In more detail as to how I set up for my problem:
LSQNONLIN is based on Trust-Region-Reflective algorithm (probably this is why it took so long, but I need some confirmation by an optimization expert), while I recently changed it to FMINCON with Interior-Point algorithm in place of some nonlinear constraints.
First time I ran it and got some solution, and thought I should change the bounds because it was violating and lacking some economic meanings. So I did, and not too surprisingly, it said it could find no solution. Having tried many different ways to make it land on some reasonable solution, I did not succeed. So I thought I should try with the original solution which I got from the first run and set the bounds even looser to start again from there. Surprisingly this time the solver failed to reach the same solution. How come it this possible while the new bounds enclose the old bounds? So, would relaxing the bounds (or constraints) help in general?

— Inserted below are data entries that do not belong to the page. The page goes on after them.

- a-Ti0.81Al0.19O1.905: ML-r2SCAN with HSE06's shift (remark: a learned potential made the glass; this method failed a lab check) estimated Tauc gap energy ET 4.05 eV
- a-La0.87Nb0.13O1.63: ML-r2SCAN with HSE06's shift (remark: a learned potential made the glass; this method failed a lab check) estimated Tauc gap energy ET 4.64 eV
- amorphous P44Al39Nb17 oxide: ML-r2SCAN with HSE06's shift (remark: a learned potential made the glass; this method failed a lab check) estimated Tauc gap energy ET 4.65 eV
- amorphous Al79La18Hf3 oxide: ML-r2SCAN with HSE06's shift (remark: a learned potential made the glass; this method failed a lab check) estimated Tauc gap energy ET 6.19 eV
- a-SiAlYOxNy (Si:Al:Y = 56:38:6, O:N = 54:46): ML-r2SCAN with HSE06's shift (remark: a learned potential made the glass; this method failed a lab check) estimated Tauc gap energy ET 4.96 eV
- a-Si0.43B0.39Al0.18O1.715: ML-r2SCAN with HSE06's shift (remark: a learned potential made the glass; this method failed a lab check) estimated Tauc gap energy ET 7.43 eV
- amorphous As41Si11Y48: ML-r2SCAN with HSE06's shift (remark: a learned potential made the glass; this method failed a lab check) estimated Tauc gap energy ET 2.20 eV
- a-Ge18Sb13Si9Te60: ML-r2SCAN with HSE06's shift (remark: a learned potential made the glass; this method failed a lab check) estimated Tauc gap energy ET 0.71 eV
- a-P30S66Si4: ML-r2SCAN with HSE06's shift (remark: a learned potential made the glass; this method failed a lab check) estimated Tauc gap energy ET 2.71 eV
- a-Si0.35B0.28K0.24Al0.13O1.435: ML-r2SCAN with HSE06's shift (remark: a learned potential made the glass; this method failed a lab check) estimated Tauc gap energy ET 6.66 eV
- a-P31Se13Te56: ML-r2SCAN with HSE06's shift (remark: a learned potential made the glass; this method failed a lab check) estimated Tauc gap energy ET 0.70 eV
- a-LaCaOxNy (La:Ca = 93:7, O:N = 48:52): ML-r2SCAN with HSE06's shift (remark: a learned potential made the glass; this method failed a lab check) estimated Tauc gap energy ET 2.58 eV
- a-BaZrSiOxNy (Ba:Zr:Si = 65:22:13, O:N = 88:12): ML-r2SCAN with HSE06's shift (remark: a learned potential made the glass; this method failed a lab check) estimated Tauc gap energy ET 3.64 eV
- a-SiHfAlOxNy (Si:Hf:Al = 60:21:19, O:N = 72:28): ML-r2SCAN with HSE06's shift (remark: a learned potential made the glass; this method failed a lab check) estimated Tauc gap energy ET 4.61 eV
- a-SiYMgAlOxNy (Si:Y:Mg:Al = 51:19:18:12, O:N = 75:25): ML-r2SCAN with HSE06's shift (remark: a learned potential made the glass; this method failed a lab check) estimated Tauc gap energy ET 5.09 eV
- a-Ge14Sb39Se37Te10: ML-r2SCAN with HSE06's shift (remark: a learned potential made the glass; this method failed a lab check) estimated Tauc gap energy ET 0.69 eV
- a-S17Sb35Se48: ML-r2SCAN with HSE06's shift (remark: a learned potential made the glass; this method failed a lab check) estimated Tauc gap energy ET 1.35 eV
- amorphous As20Se16Te64: ML-r2SCAN with HSE06's shift (remark: a learned potential made the glass; this method failed a lab check) estimated Tauc gap energy ET 0.67 eV
- a-ZrScOxNy (Zr:Sc = 91:9, O:N = 36:64): ML-r2SCAN with HSE06's shift (remark: a learned potential made the glass; this method failed a lab check) estimated Tauc gap energy ET 2.79 eV
- amorphous Ga61Y39 oxide: ML-r2SCAN with HSE06's shift (remark: a learned potential made the glass; this method failed a lab check) estimated Tauc gap energy ET 4.19 eV
- a-SiBOxNy (Si:B = 86:14, O:N = 55:45): ML-r2SCAN with HSE06's shift (remark: a learned potential made the glass; this method failed a lab check) estimated Tauc gap energy ET 5.15 eV
- amorphous 91HfO<sub>2</sub>·9GeO<sub>2</sub>: ML-r2SCAN with HSE06's shift (remark: a learned potential made the glass; this method failed a lab check) estimated Tauc gap energy ET 5.38 eV
- a-SiBAlOxNy (Si:B:Al = 64:27:9, O:N = 34:66): ML-r2SCAN with HSE06's shift (remark: a learned potential made the glass; this method failed a lab check) estimated Tauc gap energy ET 4.77 eV
- a-Al0.52Hf0.34Y0.14O1.67: ML-r2SCAN with HSE06's shift (remark: a learned potential made the glass; this method failed a lab check) estimated Tauc gap energy ET 5.80 eV
- amorphous Ga28Te45Se27: ML-r2SCAN with HSE06's shift (remark: a learned potential made the glass; this method failed a lab check) estimated Tauc gap energy ET 0.86 eV
- a-B6S6Se88: ML-r2SCAN with HSE06's shift (remark: a learned potential made the glass; this method failed a lab check) estimated Tauc gap energy ET 1.53 eV
- a-SiBaZrOxNy (Si:Ba:Zr = 73:14:13, O:N = 65:35): ML-r2SCAN with HSE06's shift (remark: a learned potential made the glass; this method failed a lab check) estimated Tauc gap energy ET 4.07 eV
- a-Al0.7Te0.3O1.65: ML-r2SCAN with HSE06's shift (remark: a learned potential made the glass; this method failed a lab check) estimated Tauc gap energy ET 4.11 eV
- a-Bi20Nb41Se39: ML-r2SCAN with HSE06's shift (remark: a learned potential made the glass; this method failed a lab check) estimated Tauc gap energy ET 1.76 eV
- a-Sn0.63Ge0.19W0.18O2.18: ML-r2SCAN with HSE06's shift (remark: a learned potential made the glass; this method failed a lab check) estimated Tauc gap energy ET 3.37 eV
- a-As21Ga13Se23Te43: ML-r2SCAN with HSE06's shift (remark: a learned potential made the glass; this method failed a lab check) estimated Tauc gap energy ET 0.84 eV
- amorphous Sc60Si40 oxide: ML-r2SCAN with HSE06's shift (remark: a learned potential made the glass; this method failed a lab check) estimated Tauc gap energy ET 5.86 eV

Actually, I have a number of data sets, to which I apply the same function using the same solver. For some sets, it works all right, but for some others it does not. The only difference is a little bit of difference in the values contained in the data set. Is FMINCON this sensitive usually?
If this is what you'd suggest (http://www.mathworks.com/help/toolbox/optim/ug/br44iv5-1.html#br44i73) - No feasible point - Check nonlinear constraints, could you please set up a simple example because I do not understand how that works and how to carry that out?
Lastly, how different the results from LSQNONLIN and FMINCON? If FMINCON running on Interior-Point algorithm uses KKT algorithm, mathematically speaking, it should find the minimum given the constraints/bounds. Also, LSQNONLIN, if it truly searches the area for the (local) minimum, should not yield something that is too different from that found by FMINCON, should it?
It seems that I might have to ask more questions even after you answer those above. :'(
Thanks in advance,
Jason
Since you find fmincon interior-point to converge faster than lsqonlin,
I suspect that you formulated your problem incorrectly for lsqnonlin.
Did you pass lsqnonlin a vector of function values, or did you sum the
squares of the function values and use that as an objective function? I
suspect you passed the sum of squares. Don't do that, it slows the
solution quite a bit.
http://www.mathworks.com/help/toolbox/optim/ug/lsqnonlin.html#f662559
For an oversimplified discussion of how solvers work, see
http://www.mathworks.com/help/toolbox/optim/ug/br44i40.html#brhkghv-65
Solvers try to "walk downhill," which can lead to a local minimum. You
might want a global minimum. And if you start from an infeasible point,
solvers might not be able to find any solution.
Good luck,
Alan Weiss
MATLAB mathematical toolbox documentation
Changing the bounds, whether loosening or tightening them, can certainly change the solution. For example, consider the trivial 1D function f(x)=x minimized with lb=0,
ub=0. The minimum will obviously be at x=0, in this case.
Now loosen the lower bound to lb=-1. The new minimum will be at x=-1. These are the facts of life with constrained optimization.
> Since you find fmincon interior-point to converge faster than lsqonlin,
> I suspect that you formulated your problem incorrectly for lsqnonlin.
> Did you pass lsqnonlin a vector of function values, or did you sum the
> squares of the function values and use that as an objective function? I
> suspect you passed the sum of squares. Don't do that, it slows the
> solution quite a bit.
Regards,
Jason
Regards,
Jason
> Surprisingly, the solver (FMINCON) seems to be quite sensitive to the
> user-supplied initial points. Is this common?
Yes, especially for complicated surfaces.
A simple quadratic line, x^2+b*x+c, has two extreme values with the same
sign, together with one minima or else one maxima (never both except in
degenerate cases).
Extend the quadratic into two variables, a*x^2 + b*y^2 + c*x*y + d*x +
e*y + f. For any one fixed y, the equation reduces to the above
situation, so there is a minima or maxima for _each_ y. But there are an
infinite number of different y, so there are now an infinite number of
minima or maxima. How can any program sample them all in a finite number
of steps?
Now extend again to something with greater exponents or more variables
or that uses non-polynomial functions. How many minima or maxima do you
have now? In the quadratic case, you might be able to use gradient
information effectively, but as you increase the complexity, the
gradient information more and more gives information about local
conditions rather than about global trends -- partly because the further
away (more global) you get in your calculations of the function
differences, the more wrong the polynomial approximations get (and a
numeric gradient is effectively a polynomial approximation.)
Global searches are _hard_ to do efficiently while maintaining accuracy
on anything but simple functions.
A Local minima is not a directional minima (for any fixed y, etc...) as you imply Walter.
Bruno